Expert calls for a 'greener' Hajj

Dr Mawil Izzi Dien describes a number of ways muslims can make celebrating Hajj greener

An Islamic expert is calling on Muslims to reduce the environmental impact of Hajj, the annual pilgrimage to Mecca.

Dr Mawil Izzidien of the University of Wales, Lampeter, says the event is beset by wasted and misused resources.

He has called on Muslims to avoid air travel to Saudi Arabia where possible and stay in less luxury while there.

The Muslim Council of Wales said avoiding air travel and good hotels was unrealistic but agreed "a practical look" at the event's future was needed.

Between 25-30 November around two million Muslims will converge on Mecca - the holiest place in Islam - to take part in an event which combines piety and passion.

One of the pillars of the Islamic faith, every adult Muslim must undertake Hajj at least once in their life if they can afford it and are physically able.

Dr Mawil Izzi Dien
There is a lot of wastage and there is a lot of misuse of the resources that are available to people while performing Hajj
Dr Mawil Izzidien

Many Muslims save for years in order to perform the pilgrimage, often having to travel thousands of miles to do so.

Dr Izzidien, a reader in Islamic Studies who has written about the environmental dimensions of the pilgrimage, said the main green issue surrounding Hajj was "to encourage Muslims to reduce the number of trips towards Mecca if they can."

He said: "Rather than travelling twice, or performing Hajj twice, if they have done the first one then there is no need to do the second one."

Funds to be used for a second Hajj would be better used helping other Muslims make the journey, or to tackle poverty in the world, he suggested.

Dr Izzidien also focused on the luxurious way in which he said many Muslims travel to, and stay in, Saudi Arabia.

"They travel by first class airplanes and when they arrive in Mecca they live like they are living in a five star hotel, and they pay lots of money to do that," he said.

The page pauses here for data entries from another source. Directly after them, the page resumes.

Computed values

crystal	space group	case	expt.	method	remark	result
HfSnS₄	I4₁/a	(110) face, 8.8 Å thick film	-	PBE	-	ionization energy 6.00 eV
TiGeSi	Fdd2	(110) face, 6.4 Å thick film	-	PBEsol	-	surface formation energy 1.86 J/m2
CsRb₃Pt₂Cl₁₂	P4̄m2	-	-	PBE	-	ε∞ (isotropic average) 3.001; polarization-averaged long-wavelength refractive index 1.732
In₂ClI	C2/m	-	-	PBE	doubtful	harmonic average of the effective mass of holes over crystal directions 0.266 m₀
Al₃NPSb	Cm	Pᵢ (q = 0), cell size N_atoms = 36	-	PBEsol	-	DOS within ~0.4 eV of EF 0.154 states/eV per atom
Sr₂PbSnO₆	C2/m	-	-	SevenNet-0+D3(BJ) (machine-learned potential)	-	formation energy from the elements -2.11 eV/atom
Sn₄Se₅S₃	Cm	Sb_S (site 1 of 3), sublattice concentration 1/6	-	r²SCAN	-	cell parameter a 13.02 Å; b 7.647 Å; lattice constant c 7.713 Å; average nearest-neighbor distance at the 3-coordinate dopant site 2.935 Å; change in average atomic volume 1.196 %
BiPO₄	Cmcm	(001) face, 10.8 Å thick film	-	PET-MAD-S 1.6 (machine-learned potential)	-	surface formation energy 0.41 J/m2
wurtzite CuCl	P63mc	(10-10) surface, 9.9 Å film	-	BLYP	-	ionization energy 5.29 eV
Ta₂O₅	C2/m	V_O (q = 0) (site 2 of 3), O-rich limit, 28-atom supercell	-	MACE-MPA-0 (machine-learned potential)	-	formation energy E_f 5.82 eV
PdSb₂	Pa3̄	(001) face, 6.5 Å thick film	-	PBE	doubtful	DOS within ~0.2 eV of EF 0.285 states/eV per atom
Al₃InN₄	Pm3̄m	-	-	PBE	-	atomic volume 9.8 Å³/atom
AlBN₂	Pmc2₁	Hᵢ (q = 0), 64-atom cell, μi = μi(pure element)	-	MACE-MPA-0 (machine-learned potential)	-	formation energy E_f 1.58 eV
Hg₅SeTe₄	Cm	(010) face, 4.6 Å thick film	-	PBEsol	-	ionization energy 5.07 eV
TiTaSi₄	F222	(110) face, 6.2 Å thick film	-	PBEsol	-	surface formation energy 2.75 J/m2
LaIrSi3	I4mm	(100) surface, 8.5 Å film	-	BLYP	-	DOS within ~0.2 eV of EF 0.478 states/eV per atom
TaNbS2Se2	Cm	sheet, 1 layer	-	PET-MAD-S 1.6 (machine-learned potential)	doubtful: it includes the strain energy of another functional's geometry	formation energy from the elements -1.07 eV/atom
Th3Rh3Al2Ga	Amm2	-	-	r²SCAN	-	DOS within ~0.4 eV of EF 0.606 states/eV per atom; ΔH_mix relative to ThRhAl (P6̄2m) and ThRhGa (P6̄2m) -3.446 meV per atom
CsRbCu2O4	Amm2	(010) surface, 5.1 Å film	-	rSCAN	doubtful: it includes the strain energy of another functional's geometry	surface formation energy 0.18 J/m2
Co	Fm-3m	-	Co (cubic close-packed (fcc), nanocrystalline, Fm-3m): ordered moment 1.8 μB (film, 21.6 nm, for Co, 300 K, SQUID magnetometry)	r²SCAN	-	DOS within ~0.4 eV of EF 0.740 states/eV per atom; spin polarization near the Fermi level -65.41 %; largest local magnetic moment (spin contribution) 1.944 μB
RbNaMg₂F₆	P4/mmm	-	-	PBE	-	atomic volume 13.1 Å³/atom
zinc-blende GaSb	-	-	shear modulus 34.2 GPa (isotropic average of measured elastic constants), Young's modulus 76 GPa (sphalerite), C11 88.3 GPa (zincblende, 300 K), C12 40.33 GPa (single crystal, 293 K, ultrasonic), C44 43.2 GPa (ZnS type, single crystal, adiabatic), Poisson's ratio 0.3 (sphalerite)	PBEsol	-	Voigt–Reuss–Hill shear modulus 30.76 GPa; polycrystalline Young's modulus (Hill) 76.90 GPa; elastic stiffness coefficient c11 80.08 GPa; elastic stiffness coefficient c12 36.91 GPa; elastic stiffness coefficient c44 39.00 GPa; Poisson's ratio (Hill) 0.250
GeSb2Se2Te2	R-3m	(10-11) surface, 11.0 Å film	-	PBEsol	-	surface formation energy 0.29 J/m2
β-HgS	-	(110) face, 4.2 Å thick film	HgS (phase not stated): ionisation energy 5.9 eV (photoelectric threshold)	r²SCAN	-	ionization energy 5.75 eV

"Hajj is really all about travelling with difficulty. It is encouraged within Islam that the best Hajj is that which is performed with difficulty. The more difficulty a person has, the more reward he will have.

"Of course we are not saying that to travel from Africa or from Europe to Mecca on foot, but to reduce the amount of cost and carbon footprint is in many ways important.

People need to be there for 10 days and if they spend two or three of these days travelling then that is a big problem
Saleem Qidwai, Muslim Council of Wales

"Maybe groups of pilgrims can perform Hajj by travelling by sea rather than by travelling by air. If they use a ship in order to travel from their location to Mecca, or to Jeddah and then to Mecca, that would reduce the environmental cost of Hajj."

The amount of food wasted during Hajj, and the wastage of meat from sacrificed sheep are other issues which need addressing, Dr Izzidien said, though he added that the local organisers were to be commended for their efforts so far to make the event more environmentally friendly.


Saleem Qidwai, general secretary of the Muslim Council of Wales, said he agreed with many of Dr Izzidien's views but a practical view had to be taken on how Muslim pilgrims could lessen their carbon footprint.

"We have to be realistic," he said. "Time is short for everybody.

"People need to be there for 10 days and if they spend two or three of these days travelling then that is a big problem. Also, avoiding good hotels in Saudi Arabia is not always practical."

However Mr Qidwai said he agreed with other environmental concerns raised by Dr Izzidien.

"There is a lot of wastage at Hajj, particularly with regard to leftover plastic bags and bottles," he said.

"But let's look from a practical point of view at what we can do now to change things in the future."